Task item ::
Give an exact copy of the lines from the beginning of the listing below to the "DFT-r2SCAN run on ZrPtPdIn" line, inclusive.
>>>>>
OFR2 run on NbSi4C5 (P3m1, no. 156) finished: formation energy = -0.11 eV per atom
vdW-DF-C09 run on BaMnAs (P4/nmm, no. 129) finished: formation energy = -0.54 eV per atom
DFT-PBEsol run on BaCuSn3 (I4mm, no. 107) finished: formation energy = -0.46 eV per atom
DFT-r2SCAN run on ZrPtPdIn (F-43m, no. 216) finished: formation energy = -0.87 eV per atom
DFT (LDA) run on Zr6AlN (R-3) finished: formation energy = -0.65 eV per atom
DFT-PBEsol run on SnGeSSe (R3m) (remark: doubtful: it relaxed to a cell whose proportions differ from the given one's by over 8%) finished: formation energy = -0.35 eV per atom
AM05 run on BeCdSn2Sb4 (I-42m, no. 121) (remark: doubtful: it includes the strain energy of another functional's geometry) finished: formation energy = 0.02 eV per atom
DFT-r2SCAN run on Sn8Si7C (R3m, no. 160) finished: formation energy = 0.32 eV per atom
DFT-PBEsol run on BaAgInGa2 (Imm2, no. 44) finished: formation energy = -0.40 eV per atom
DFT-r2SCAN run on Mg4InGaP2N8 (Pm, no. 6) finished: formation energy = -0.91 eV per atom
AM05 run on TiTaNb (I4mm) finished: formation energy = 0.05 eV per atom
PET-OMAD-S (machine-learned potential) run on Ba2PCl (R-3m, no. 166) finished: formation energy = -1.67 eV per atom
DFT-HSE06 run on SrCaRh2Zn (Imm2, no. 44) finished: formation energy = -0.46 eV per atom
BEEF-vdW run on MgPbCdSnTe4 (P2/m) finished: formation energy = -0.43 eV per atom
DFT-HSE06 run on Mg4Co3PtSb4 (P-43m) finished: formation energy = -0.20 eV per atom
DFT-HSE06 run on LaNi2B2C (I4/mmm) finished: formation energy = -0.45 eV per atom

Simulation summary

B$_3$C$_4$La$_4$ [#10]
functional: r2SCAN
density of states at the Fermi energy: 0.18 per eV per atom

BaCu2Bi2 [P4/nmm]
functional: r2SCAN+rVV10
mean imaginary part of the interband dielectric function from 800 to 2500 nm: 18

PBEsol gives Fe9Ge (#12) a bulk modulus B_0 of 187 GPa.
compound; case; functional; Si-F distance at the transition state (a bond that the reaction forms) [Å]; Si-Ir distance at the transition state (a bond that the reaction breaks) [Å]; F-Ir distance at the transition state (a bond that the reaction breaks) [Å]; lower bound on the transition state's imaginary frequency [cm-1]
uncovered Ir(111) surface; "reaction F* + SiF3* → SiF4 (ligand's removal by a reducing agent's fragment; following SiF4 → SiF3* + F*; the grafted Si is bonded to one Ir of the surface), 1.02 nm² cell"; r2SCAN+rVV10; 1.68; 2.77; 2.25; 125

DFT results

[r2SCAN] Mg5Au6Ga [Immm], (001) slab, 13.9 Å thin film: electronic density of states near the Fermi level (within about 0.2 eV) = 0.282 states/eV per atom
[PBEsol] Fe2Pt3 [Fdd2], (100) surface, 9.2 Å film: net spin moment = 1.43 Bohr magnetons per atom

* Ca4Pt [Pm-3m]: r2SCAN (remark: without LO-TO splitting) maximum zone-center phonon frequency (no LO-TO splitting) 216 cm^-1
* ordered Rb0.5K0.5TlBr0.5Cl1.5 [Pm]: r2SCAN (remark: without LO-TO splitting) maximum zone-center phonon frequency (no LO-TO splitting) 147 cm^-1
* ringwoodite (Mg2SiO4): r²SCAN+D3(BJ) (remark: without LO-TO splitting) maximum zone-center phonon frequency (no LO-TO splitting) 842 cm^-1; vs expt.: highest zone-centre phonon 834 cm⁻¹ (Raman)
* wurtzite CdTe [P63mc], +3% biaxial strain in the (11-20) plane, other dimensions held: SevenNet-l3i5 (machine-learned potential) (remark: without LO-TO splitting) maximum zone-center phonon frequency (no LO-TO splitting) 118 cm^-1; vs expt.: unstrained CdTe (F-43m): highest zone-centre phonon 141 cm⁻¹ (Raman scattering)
<<<<<
Response to this task ::
OFR2 run on NbSi4C5 (P3m1, no. 156) finished: formation energy = -0.11 eV per atom
vdW-DF-C09 run on BaMnAs (P4/nmm, no. 129) finished: formation energy = -0.54 eV per atom
DFT-PBEsol run on BaCuSn3 (I4mm, no. 107) finished: formation energy = -0.46 eV per atom
DFT-r2SCAN run on ZrPtPdIn (F-43m, no. 216) finished: formation energy = -0.87 eV per atom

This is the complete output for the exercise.